IN THE UNITED STATES DISTRICT COURT FOR THE NORTHERN DISTRICT OF ILLINOIS EASTERN DIVISION
July 29, 2008
VONDELL WILBOURN, PLAINTIFF,
PABLO MARION, ET AL., DEFENDANTS.
The opinion of the court was delivered by: Milton I. Shadur Senior United States District Judge
Chicago Police Officers Pablo Marion and Bobby Tong have filed "Defendants' Answer, 12(b)(6) Defenses, Affirmative Defenses and Jury Demand to Plaintiff's Complaint" in response to the pro se Complaint brought against them by Vondell Wilbourn ("Wilbourn"). This memorandum order is issued sua sponte to address some fundamental pleading errors committed by defense counsel.

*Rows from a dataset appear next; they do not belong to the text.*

Relaxed structures from a DFT study of Ni(cyclo[CCHCHCHCH]) adsorbed on Ni/Si-terminated NiSi(111)

They can include metastable forms and reference structures, such as a clean host or a free molecule. Learned potentials proposed many of the starting structures, and made any amorphous part.

A slab (C5H4Ni43Si48), relaxed in rev-vdW-DF2 with the first 51 atoms held:
100
Lattice="12.2077 0 0 -3.6401 9.4845 0 0 0 25" pbc="T T F"
Si 10.925 0.632 6
Si 5.643 3.794 6
Si 0.36 6.955 6
Ni 10.224 2.833 6.214
Ni 4.942 5.995 6.214
Ni -0.341 9.156 6.214
Si 5.426 0.475 6.349
Si 0.144 3.637 6.349
Si 7.069 6.798 6.349
Si 1.746 1.488 6.425
Si 8.671 4.65 6.425
Si 3.389 7.811 6.425
Ni 3.874 2.291 6.56
Ni -1.409 5.453 6.56
Ni 5.516 8.614 6.56
Si 8.455 1.331 6.774
Si 3.172 4.492 6.774
Si -2.11 7.654 6.774
Ni 6.365 2.25 7.511
Ni 1.083 5.412 7.511
Ni 8.008 8.573 7.511
Ni -0.119 1.743 7.78
Ni 6.806 4.905 7.78
Ni 1.523 8.066 7.78
Si 9.998 2.662 8.517
Si 4.716 5.824 8.517
Si -0.567 8.985 8.517
Ni 2.372 1.702 8.731
Ni 9.297 4.863 8.731
Ni 4.015 8.025 8.731
Si 6.102 0.357 8.942
Si 4.499 2.505 8.866
Si 0.82 3.518 8.942
Si -0.783 5.667 8.866
Si 7.745 6.68 8.942
Si 6.142 8.828 8.866
Ni 8.229 1.16 9.077
Ni 2.947 4.321 9.077
Ni -2.336 7.483 9.077
Si 0.603 0.2 9.291
Si 7.528 3.361 9.291
Si 2.246 6.522 9.291
Ni 10.721 1.119 10.028
Ni 5.438 4.28 10.028
Ni 0.156 7.441 10.028
Ni 4.236 0.612 10.296
Ni -1.046 3.773 10.296
Ni 5.879 6.934 10.296
Si 2.147 1.531 11.033
Si 9.072 4.692 11.033
Si 3.789 7.854 11.033
Ni 6.73 0.571 11.226
Ni 8.362 6.871 11.249
Ni 1.424 3.73 11.272
Si 8.865 1.357 11.404
Si 3.574 4.505 11.415
Si -1.719 7.668 11.417
Si 5.181 2.371 11.486
Si -0.132 5.54 11.475
Si 6.811 8.692 11.474
Ni 0.379 0.009 11.575
Ni 7.321 3.183 11.586
Ni 2.016 6.332 11.58
Si -0.303 2.217 11.768
Si 6.595 5.386 11.8
Si 1.336 8.554 11.782
Ni 4.49 6.299 12.542
Ni -0.781 9.47 12.532
Ni 9.811 3.126 12.567
Ni 4.919 8.932 12.823
Ni 3.3 2.607 12.851
Ni -2.021 5.739 12.894
Si 6.556 0.289 13.619
Si 8.14 6.695 13.644
Ni 5.728 2.526 13.721
Si 1.278 3.405 13.67
Ni 0.462 5.657 13.671
Ni 7.346 8.857 13.719
Ni -0.498 1.833 13.948
Si 7.861 3.187 13.931
Si 2.588 6.353 13.935
Si -1.015 7.566 13.937
Si -2.707 9.478 13.942
Si 9.487 1.226 13.962
Si 4.212 4.392 14.039
Ni 6.382 5.07 14.005
Ni 1.175 8.183 13.971
Si 4.201 0.903 14.25
Si 5.765 7.284 14.272
Si -1.026 4.07 14.36
Ni 8.687 5.008 15.058
C 10.384 4.382 16.034
H -1.467 6.601 16.265
H 9.164 2.523 16.415
C 9.271 3.6 16.52
C -2.107 5.742 16.458
C 8.857 5.786 17.136
C 8.332 4.464 17.163
H 8.379 6.677 17.536
H 7.381 4.16 17.593

A slab (C5H4Ni43Si48), relaxed in rev-vdW-DF2 with the first 51 atoms held:
100
Lattice="12.2077 0 0 -3.6401 9.4845 0 0 0 25" pbc="T T F"
Si 10.925 0.632 6
Si 5.643 3.794 6
Si 0.36 6.955 6
Ni 10.224 2.833 6.214
Ni 4.942 5.995 6.214
Ni -0.341 9.156 6.214
Si 5.426 0.475 6.349
Si 0.144 3.637 6.349
Si 7.069 6.798 6.349
Si 1.746 1.488 6.425
Si 8.671 4.65 6.425
Si 3.389 7.811 6.425
Ni 3.874 2.291 6.56
Ni -1.409 5.453 6.56
Ni 5.516 8.614 6.56
Si 8.455 1.331 6.774
Si 3.172 4.492 6.774
Si -2.11 7.654 6.774
Ni 6.365 2.25 7.511
Ni 1.083 5.412 7.511
Ni 8.008 8.573 7.511
Ni -0.119 1.743 7.78
Ni 6.806 4.905 7.78
Ni 1.523 8.066 7.78
Si 9.998 2.662 8.517
Si 4.716 5.824 8.517
Si -0.567 8.985 8.517
Ni 2.372 1.702 8.731
Ni 9.297 4.863 8.731
Ni 4.015 8.025 8.731
Si 6.102 0.357 8.942
Si 4.499 2.505 8.866
Si 0.82 3.518 8.942
Si -0.783 5.667 8.866
Si 7.745 6.68 8.942
Si 6.142 8.828 8.866
Ni 8.229 1.16 9.077
Ni 2.947 4.321 9.077
Ni -2.336 7.483 9.077
Si 0.603 0.2 9.291
Si 7.528 3.361 9.291
Si 2.246 6.522 9.291
Ni 10.721 1.119 10.028
Ni 5.438 4.28 10.028
Ni 0.156 7.441 10.028
Ni 4.236 0.612 10.296
Ni -1.046 3.773 10.296
Ni 5.879 6.934 10.296
Si 2.147 1.531 11.033
Si 9.072 4.692 11.033
Si 3.789 7.854 11.033
Ni 6.725 0.558 11.234
Ni 1.449 3.727 11.22
Ni 8.345 6.886 11.257
Si 8.869 1.358 11.411
Si 5.169 2.371 11.443
Si 3.586 4.547 11.434
Si -1.71 7.667 11.412
Si 6.817 8.712 11.446
Ni 7.319 3.154 11.548
Si -0.114 5.528 11.495
Ni 0.393 0.017 11.567
Ni 2.034 6.336 11.598
Si -0.309 2.237 11.799
Si 6.59 5.375 11.801
Si 1.308 8.552 11.789
Ni 9.773 3.162 12.543
Ni -0.805 9.465 12.546
Ni 4.45 6.323 12.699
Ni 3.275 2.575 12.832
Ni 4.937 8.965 12.827
Ni -2.017 5.786 12.861
Si 6.538 0.218 13.615
Ni 5.783 2.48 13.641
Si 1.274 3.493 13.628
Si 8.162 6.652 13.645
Ni 7.418 8.932 13.635
Ni 0.404 5.716 13.732
Si 0.961 0.135 13.943
Si 7.877 3.269 13.917
Si 4.27 4.204 13.946
Si 9.507 1.263 14.005
Ni -0.5 1.91 13.993
Ni 6.415 5.071 14.006
Si 2.478 6.514 13.99
Si -1.132 7.581 14.034
Ni 1.044 8.244 13.98
Si 4.199 0.95 14.259
Si -1.098 4.093 14.27
Si 5.884 7.452 14.315
Ni 4.155 5.88 15.329
C 5.435 7.281 16.131
H 3.514 8.454 16.26
C 4.086 7.574 16.549
H 6.709 5.471 16.627
C 5.757 5.991 16.725
C 3.592 6.491 17.342
C 4.62 5.513 17.444
H 2.606 6.434 17.799
H 4.557 4.573 17.987

A slab (C5H4Ni43Si48), relaxed in rev-vdW-DF2 with the first 51 atoms held:
100
Lattice="12.2077 0 0 -3.6401 9.4845 0 0 0 25" pbc="T T F"
Si 10.925 0.632 6
Si 5.643 3.794 6
Si 0.36 6.955 6
Ni 10.224 2.833 6.214
Ni 4.942 5.995 6.214
Ni -0.341 9.156 6.214
Si 5.426 0.475 6.349
Si 0.144 3.637 6.349
Si 7.069 6.798 6.349
Si 1.746 1.488 6.425
Si 8.671 4.65 6.425
Si 3.389 7.811 6.425
Ni 3.874 2.291 6.56
Ni -1.409 5.453 6.56
Ni 5.516 8.614 6.56
Si 8.455 1.331 6.774
Si 3.172 4.492 6.774
Si -2.11 7.654 6.774
Ni 6.365 2.25 7.511
Ni 1.083 5.412 7.511
Ni 8.008 8.573 7.511
Ni -0.119 1.743 7.78
Ni 6.806 4.905 7.78
Ni 1.523 8.066 7.78
Si 9.998 2.662 8.517
Si 4.716 5.824 8.517
Si -0.567 8.985 8.517
Ni 2.372 1.702 8.731
Ni 9.297 4.863 8.731
Ni 4.015 8.025 8.731
Si 6.102 0.357 8.942
Si 4.499 2.505 8.866
Si 0.82 3.518 8.942
Si -0.783 5.667 8.866
Si 7.745 6.68 8.942
Si 6.142 8.828 8.866
Ni 8.229 1.16 9.077
Ni 2.947 4.321 9.077
Ni -2.336 7.483 9.077
Si 0.603 0.2 9.291
Si 7.528 3.361 9.291
Si 2.246 6.522 9.291
Ni 10.721 1.119 10.028
Ni 5.438 4.28 10.028
Ni 0.156 7.441 10.028
Ni 4.236 0.612 10.296
Ni -1.046 3.773 10.296
Ni 5.879 6.934 10.296
Si 2.147 1.531 11.033
Si 9.072 4.692 11.033
Si 3.789 7.854 11.033
Ni 6.723 0.559 11.242
Ni 1.44 3.728 11.178
Ni 8.375 6.879 11.244
Si 8.86 1.374 11.398
Si 3.58 4.513 11.399
Si -1.698 7.686 11.446
Si 5.187 2.369 11.484
Si -0.122 5.554 11.46
Si 6.815 8.69 11.462
Ni 0.392 0.005 11.585
Ni 7.319 3.177 11.594
Ni 2.014 6.34 11.58
Si -0.328 2.222 11.794
Si 6.603 5.39 11.796
Si 1.3 8.561 11.804
Ni 4.482 6.299 12.539
Ni 2.814 0.014 12.624
Ni 9.764 3.151 12.63
Ni 3.308 2.621 12.789
Ni 4.92 8.92 12.837
Ni -1.988 5.768 12.879
Si 1.315 3.588 13.474
Si 6.5 0.293 13.632
Si 8.188 6.582 13.639
Ni 5.714 2.511 13.723
Ni 0.452 5.721 13.7
Ni 7.361 8.809 13.687
Si 9.494 1.193 13.925
Si 2.59 6.407 13.942
Ni -0.524 1.836 13.997
Si 7.844 3.216 13.962
Si 4.207 4.401 14.033
Ni 6.412 5.023 13.988
Si -1.057 7.543 14.05
Ni 1.132 8.219 13.992
Si -2.724 9.399 14.056
Si 5.822 7.223 14.243
Si -1.035 4.111 14.289
Si 4.107 0.981 14.421
Ni 1.95 1.806 14.756
C -0.561 3.033 15.772
C 0.861 2.849 16.223
H 1.555 3.7 16.253
H 9.797 2.041 16.537
C 10.882 2.141 16.579
C 0.832 1.879 17.278
C -0.481 1.446 17.472
H 1.704 1.571 17.852
H 11.402 0.684 18.177

A slab (C5H4Ni43Si48), relaxed in rev-vdW-DF2 with the first 51 atoms held:
100
Lattice="12.2077 0 0 -3.6401 9.4845 0 0 0 25" pbc="T T F"
Si 10.925 0.632 6
Si 5.643 3.794 6
Si 0.36 6.955 6
Ni 10.224 2.833 6.214
Ni 4.942 5.995 6.214
Ni -0.341 9.156 6.214
Si 5.426 0.475 6.349
Si 0.144 3.637 6.349
Si 7.069 6.798 6.349
Si 1.746 1.488 6.425
Si 8.671 4.65 6.425
Si 3.389 7.811 6.425
Ni 3.874 2.291 6.56
Ni -1.409 5.453 6.56
Ni 5.516 8.614 6.56
Si 8.455 1.331 6.774
Si 3.172 4.492 6.774
Si -2.11 7.654 6.774
Ni 6.365 2.25 7.511
Ni 1.083 5.412 7.511
Ni 8.008 8.573 7.511
Ni -0.119 1.743 7.78
Ni 6.806 4.905 7.78
Ni 1.523 8.066 7.78
Si 9.998 2.662 8.517
Si 4.716 5.824 8.517
Si -0.567 8.985 8.517
Ni 2.372 1.702 8.731
Ni 9.297 4.863 8.731
Ni 4.015 8.025 8.731
Si 6.102 0.357 8.942
Si 4.499 2.505 8.866
Si 0.82 3.518 8.942
Si -0.783 5.667 8.866
Si 7.745 6.68 8.942
Si 6.142 8.828 8.866
Ni 8.229 1.16 9.077
Ni 2.947 4.321 9.077
Ni -2.336 7.483 9.077
Si 0.603 0.2 9.291
Si 7.528 3.361 9.291
Si 2.246 6.522 9.291
Ni 10.721 1.119 10.028
Ni 5.438 4.28 10.028
Ni 0.156 7.441 10.028
Ni 4.236 0.612 10.296
Ni -1.046 3.773 10.296
Ni 5.879 6.934 10.296
Si 2.147 1.531 11.033
Si 9.072 4.692 11.033
Si 3.789 7.854 11.033
Ni 8.384 6.889 11.203
Ni 6.685 0.568 11.299
Ni 1.429 3.718 11.27
Si 8.847 1.32 11.414
Si 5.163 2.392 11.416
Si 3.565 4.526 11.4
Si -1.684 7.693 11.434
Si -0.121 5.534 11.495
Si 6.809 8.684 11.507
Ni 7.327 3.175 11.565
Ni 2.017 6.317 11.572
Ni -3.26 9.48 11.556
Si -0.32 2.208 11.783
Si 6.633 5.4 11.768
Si 1.299 8.529 11.8
Ni 9.772 3.125 12.513
Ni 2.826 0.002 12.65
Ni 4.471 6.301 12.6
Ni 3.308 2.618 12.815
Ni -2.012 5.78 12.843
Ni 4.908 8.918 12.868
Ni 5.807 2.445 13.562
Si 8.201 6.675 13.599
Si 6.503 0.213 13.695
Si 1.205 3.445 13.671
Ni 0.442 5.708 13.718
Ni 7.327 8.864 13.744
Si 0.875 0.097 13.893
Si 7.891 3.177 13.94
Si 4.384 4.351 13.905
Si 2.568 6.509 13.91
Si 9.461 1.237 14.027
Ni -0.564 1.882 13.963
Ni 6.518 5.027 13.953
Si -1.122 7.553 14.039
Ni 1.064 8.216 14.003
Si -1.14 4.09 14.221
Si 4.165 0.997 14.348
Si 5.838 7.216 14.297
Ni 2.818 3.525 15.227
C 3.612 1.716 16.008
H 1.407 1.238 16.19
C 2.24 1.891 16.439
H 5.386 3.041 16.426
C 4.327 2.839 16.568
C 2.124 3.078 17.217
C 3.416 3.677 17.283
H 1.21 3.459 17.665
H 3.674 4.6 17.799

A slab (C5H4Ni43Si48), relaxed in rev-vdW-DF2 with the first 51 atoms held:
100
Lattice="12.2077 0 0 -3.6401 9.4845 0 0 0 25" pbc="T T F"
Si 10.925 0.632 6
Si 5.643 3.794 6
Si 0.36 6.955 6
Ni 10.224 2.833 6.214
Ni 4.942 5.995 6.214
Ni -0.341 9.156 6.214
Si 5.426 0.475 6.349
Si 0.144 3.637 6.349
Si 7.069 6.798 6.349
Si 1.746 1.488 6.425
Si 8.671 4.65 6.425
Si 3.389 7.811 6.425
Ni 3.874 2.291 6.56
Ni -1.409 5.453 6.56
Ni 5.516 8.614 6.56
Si 8.455 1.331 6.774
Si 3.172 4.492 6.774
Si -2.11 7.654 6.774
Ni 6.365 2.25 7.511
Ni 1.083 5.412 7.511
Ni 8.008 8.573 7.511
Ni -0.119 1.743 7.78
Ni 6.806 4.905 7.78
Ni 1.523 8.066 7.78
Si 9.998 2.662 8.517
Si 4.716 5.824 8.517
Si -0.567 8.985 8.517
Ni 2.372 1.702 8.731
Ni 9.297 4.863 8.731
Ni 4.015 8.025 8.731
Si 6.102 0.357 8.942
Si 4.499 2.505 8.866
Si 0.82 3.518 8.942
Si -0.783 5.667 8.866
Si 7.745 6.68 8.942
Si 6.142 8.828 8.866
Ni 8.229 1.16 9.077
Ni 2.947 4.321 9.077
Ni -2.336 7.483 9.077
Si 0.603 0.2 9.291
Si 7.528 3.361 9.291
Si 2.246 6.522 9.291
Ni 10.721 1.119 10.028
Ni 5.438 4.28 10.028
Ni 0.156 7.441 10.028
Ni 4.236 0.612 10.296
Ni -1.046 3.773 10.296
Ni 5.879 6.934 10.296
Si 2.147 1.531 11.033
Si 9.072 4.692 11.033
Si 3.789 7.854 11.033
Ni 1.448 3.722 11.198
Ni 8.374 6.892 11.223
Ni 6.704 0.567 11.286
Si 8.861 1.335 11.417
Si 5.175 2.395 11.389
Si 3.575 4.531 11.435
Si -1.692 7.71 11.43
Si -0.124 5.541 11.491
Si 6.831 8.69 11.502
Ni 0.398 0.034 11.612
Ni 7.334 3.179 11.554
Ni 2.02 6.325 11.553
Si -0.334 2.225 11.783
Si 6.601 5.396 11.805
Si 1.308 8.53 11.796
Ni 9.784 3.149 12.532
Ni 2.841 0.02 12.621
Ni 4.422 6.27 12.693
Ni 3.303 2.62 12.765
Ni -2.012 5.804 12.852
Ni 4.937 8.923 12.855
Ni 5.843 2.486 13.52
Si 1.16 3.587 13.495
Si 8.175 6.615 13.609
Si 6.543 0.222 13.661
Ni 0.4 5.756 13.744
Ni 7.368 8.879 13.744
Si 7.911 3.261 13.925
Si 2.506 6.529 13.902
Si 0.925 0.118 14.035
Si 9.476 1.25 14.03
Ni -0.566 1.95 13.986
Ni 6.421 5.021 13.997
Si -1.13 7.61 14.033
Ni 1.059 8.275 14.003
Si 4.326 4.148 14.214
Si 4.245 1.055 14.281
Si -1.177 4.143 14.302
Si 5.861 7.242 14.272
Ni 1.882 2.018 14.93
C 3.476 3.279 15.715
C 3.98 1.877 16.071
C 2.245 3.486 16.388
H 1.668 4.41 16.376
H 4.947 1.84 16.607
C 2.804 1.278 16.771
C 1.834 2.257 17.021
H 2.763 0.245 17.117
H 0.901 2.111 17.564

As for the two Fed. R. Civ. P. ("Rule") 12(b)(6) defenses that follow the Answer itself, each is seriously flawed and cannot be advanced by defense counsel in the objective good faith required by Rule 11(b). Here are their obvious deficiencies:
1. As the first of those purported defenses, counsel says this:
Plaintiff has failed to allege facts sufficient to support a claim under 42 U.S.C. §1983, for Excessive Force as a matter of law against the Defendants.
That assertion is totally untenable, given the facts (1) that a plaintiff's allegations must be accepted as true for Rule 12(b)(6) purposes and (2) that Complaint ¶¶4, 8 and 9 expressly allege:
4. (Defendant A.) Officer Pablo Mariano #6691 then forcefully threw me to the ground, hit me in the back of my head with a steel object, and held me down while (Defendant B.) Officer Bobby W. Tong #7146 repeatedly punch me in the face, and stumped and kicked me in and around the groin area, while telling me to shut up!

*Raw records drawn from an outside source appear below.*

Relaxed structures from a DFT study of Pt on Zr's site in ZrO2 (P42/nmc)

They can include metastable forms and reference structures, such as a clean host or a free molecule. Learned potentials proposed many of the starting structures, and made any amorphous part.

A periodic cell (O40PtZr19, charge -4), relaxed in r2SCAN:
60
Lattice="3.6008 7.2017 -5.2272 3.6008 7.2017 5.2272 7.2017 -3.6008 -5.2272" pbc="T T T"
O 9.988 2.736 -8.027
O 8.299 4.651 -7.502
O 11.628 5.386 -7.124
Zr 6.48 4.485 -6.519
Zr 10.001 4.427 -6.362
O 6.704 2.655 -5.681
O 9.803 2.603 -5.468
O 9.791 6.357 -5.534
O 6.312 6.314 -5.434
O 13.582 9.671 -5.399
O 8.087 8.138 -5.096
O 4.777 4.318 -5.017
O 8.141 0.769 -4.911
O 11.406 8.169 -4.904
O 8.21 4.516 -4.85
Zr 4.547 6.126 -4.002
Zr 8.232 6.428 -3.991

8. I was already rendered helpless by (Defendant A.) Officer Pablo Mariano #6619, when he threw me to the ground, and then hit me in the back of my head with a steel object.

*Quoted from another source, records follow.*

Ac 6.569 10.886 11.056
Ac 8.684 4.357 14.025
S 6.541 6.529 14.01
Ac 8.684 8.701 14.025
Ac 0.017 0 14.144
Ac 4.335 0 14.115
S 2.18 2.198 14.066
Ac 4.402 4.368 14.066
As 2.184 6.529 14.114
Ac 4.402 8.69 14.066
S 2.18 10.86 14.066
S 6.539 2.155 14.154
S 6.539 10.903 14.154
Ac 2.177 2.087 17
Ac 2.177 10.971 17
Ac 6.545 2.259 17.081
S 0.128 4.257 17.078
S 4.219 4.268 17.129
Ac 2.165 6.529 17.088
S 0.128 8.801 17.078
S 4.219 8.79 17.129
Ac 6.545 10.799 17.081
S 4.436 0 17.256
As 8.632 0 17.413

A (10-1) slab with Ac8S10 beyond the crystal's formula (44 Ac, 6 As and 40 S atoms), relaxed in r2SCAN:
90
Lattice="13.0579 0 0 0 17.4364 0 0 0 25.0804" pbc="T T F"
As 6.529 10.927 7.755
S 2.207 15.272 7.827
S 6.529 15.3 7.835
S 10.851 15.272 7.827
S 2.049 2.068 7.947
S 11.008 2.068 7.947
S 2.197 10.975 7.926
S 10.861 10.975 7.926
Ac 0 4.357 7.967
S 1.99 6.711 7.967
S 11.068 6.711 7.967
S 6.529 6.877 7.961
Ac 4.336 8.722 7.974
Ac 8.722 8.722 7.974
Ac 4.331 0.027 8.076
Ac 8.727 0.027 8.076
Ac 0 8.886 8.149
Ac 0 13.129 8.098
Ac 4.363 13.149 8.082
Ac 8.694 13.149 8.082
Ac 0 17.34 8.117
As 0 4.368 10.939
Ac 6.529 6.45 10.893
S 4.392 8.708 10.903
S 8.666 8.708 10.903
S 0 0.022 11.047
S 4.366 0.025 11.011
S 8.692 0.025 11.011
Ac 2.215 2.178 11.019
Ac 6.529 2.208 11.008
Ac 10.843 2.178 11.019
S 4.359 4.343 11.016
S 8.699 4.343 11.016
Ac 2.219 6.538 11.035
Ac 10.839 6.538 11.035
S 0 8.725 11.032
Ac 6.529 10.918 11.002
S 4.355 13.101 11.011
S 8.703 13.101 11.011
Ac 2.191 15.297 10.986
Ac 6.529 15.311 10.972
Ac 10.867 15.297 10.986
Ac 2.197 10.903 11.078
Ac 10.861 10.903 11.078
As 0 13.095 11.089
S 6.529 2.16 14.033
As 6.529 6.524 13.992
Ac 4.332 8.717 14.002
Ac 8.726 8.717 14.002
S 6.529 10.895 14.048
Ac 4.31 13.081 14.046
Ac 8.748 13.081 14.046
Ac 4.314 0.005 14.062
Ac 8.744 0.005 14.062
S 2.163 2.158 14.07
S 10.895 2.158 14.07
Ac 0 4.309 14.109
Ac 4.338 4.322 14.095
Ac 8.72 4.322 14.095
S 2.174 6.518 14.069
S 10.884 6.518 14.069
Ac 0 8.701 14.078
S 2.17 15.277 14.065
As 6.529 15.251 14.141
S 10.888 15.277 14.065
Ac 0 17.411 14.072
S 2.137 10.911 14.178
S 10.921 10.911 14.178
Ac 0 13.17 14.188
Ac 6.529 10.734 16.932
Ac 2.198 2.156 17.004
Ac 10.86 2.156 17.004
Ac 6.529 2.28 16.964
Ac 2.166 6.47 16.999
Ac 6.529 6.49 16.982
Ac 10.892 6.47 16.999
S 4.48 0.115 17.133
S 8.578 0.115 17.133
Ac 2.193 10.897 17.107
Ac 10.865 10.897 17.107
S 0 12.742 17.12
S 4.539 12.908 17.113
S 8.518 12.908 17.113
Ac 6.529 15.263 17.113
S 0 4.319 17.245
S 4.332 8.645 17.154
S 8.726 8.645 17.154
S 4.322 4.347 17.254
S 8.736 4.347 17.254
As 0 8.692 17.325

9. But out of some sick satisfaction (Defendant B.) Officer Bobby W. Tong #7146, in his how of power and control continued to beat and kick me like I was an object instead of an Human Being.
2. As for the second purported Rule 12(b)(6) defense, which relates to Wilbourn's claim for punitive damages, defense counsel is also wrong in asserting that such a claim must be "proven beyond a reasonable doubt, or at least by clear and convincing evidence." To this Court's knowledge, pattern instructions throughout the federal court system (including our own--see Instruction 7.24 of the work product of the Committee on Pattern Civil Jury Instructions of the Seventh Circuit) set a preponderance-of-the-evidence standard for awarding punitive damages.
In addition to those defects, two of the asserted affirmative defenses ("ADs") are also problematic. Here they are:
1. AD 1's assertion of qualified immunity fails because ADs must also credit a complaint's allegations (see App. ¶5 to State Farm Mut. Auto. Ins. Co. v. Riley, 199 F.R.D. 276, 278 (N.D. Ill. 2001)). Hence Complaint ¶¶4, 8 and 9 require that AD 1 be stricken, and this Court so orders.
2. AD 3 cites an Illinois statute for the proposition that "Individual [sic] are not liable for any injury caused by the act or omission of another person." Because what Wilbourn asserts is individual rather than vicarious responsibility on the part of each defendant, AD 3 is also stricken.
In summary, the first Rule 12(b)(6) defense is stricken, while the second such defense is stricken with leave to file a curative amendment on or before August 14, 2008. Finally, ADs 1 and 3 are stricken as well.